The first scene of the film displaces us to follow Anders, a man of desperately suicidal tendencies after long bouts with drug addiction, for which he has been recovering. But recovery isn't exactly the salvation he was looking for, and he actually finds the world to be a great deal more bitter due to his past actions. The day shows him wandering about Oslo, a city which he has apparently grown rather tired of, or simply cannot bear any longer. There are stops along the way with people from his past, or at least attempts at such, but he doesn't ultimately represent a change on the way. He is somebody worth a conversation, but not worth a second thought.
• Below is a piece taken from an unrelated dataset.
DFT results

compound	space group	case	functional	remark	result	experimental value
hexagonal Ca$_4$As$_2$Se	P-6m2, hexagonal	-	MACE-MPA-0 (machine-learned potential)	-	elastic tensor component C$_{44}$ 11.36 GPa; ν$_H$ 0.346; polycrystalline longitudinal sound velocity 4.566 km s⁻¹; speed of sound (shear waves, polycrystal) 2.216 km s⁻¹; Debye temperature Θ$_D$ from the average sound velocity 223.4 K	-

As a matter of fact, that seems to be the major question that the film brought up throughout. Why are we even following Anders? He's desperately trying to be unsentimental about his situation, and yet the people around only afford to make things further dramatized. For quite the long sections of the film, his gaze drifts apart to other people, some more interesting or else just mundane in comparison to him. The reason his story seems so superfluous is that even he doesn't care about it any more. He's looking for some kind of outlet, be it through people, or else even classical music. It is a ninety minute case study of somebody who doesn't factor much anymore, even less in the scheme of a single day.

To that effect, Joachim Trier has done a great deal to make the moodiness of the piece reach the proper pitch. Paired up with Nicolas Winding Refn's "Drive", Cannes 2011 represented a rather sizable push for Desire's "Under Your Spell" towards the masses. It is just one of many mood tuning songs of the film, which have a tendency of overwhelming their place with the physicality of the scene, instead taking up Ander's headspace, before crashing unceremoniously back to reality. Overall, "Oslo, August 31st" represents a paradox, showing a film about somebody who has no place in the world, but placing importance towards him by the simple act of showing. He's not the only one like him, so it's not too surprising that I found the same idea as Trier did on my own.

FOR ALL YOU LETTER-GRADE NUTS OUT THERE: B+
FOR ALL YOU NUMBER-GRADE NUTS OUT THERE: 8.8
FOR ALL YOU SIMPLE-STATEMENT NUTS OUT THERE: It's in Norwegian, and there's sweet music!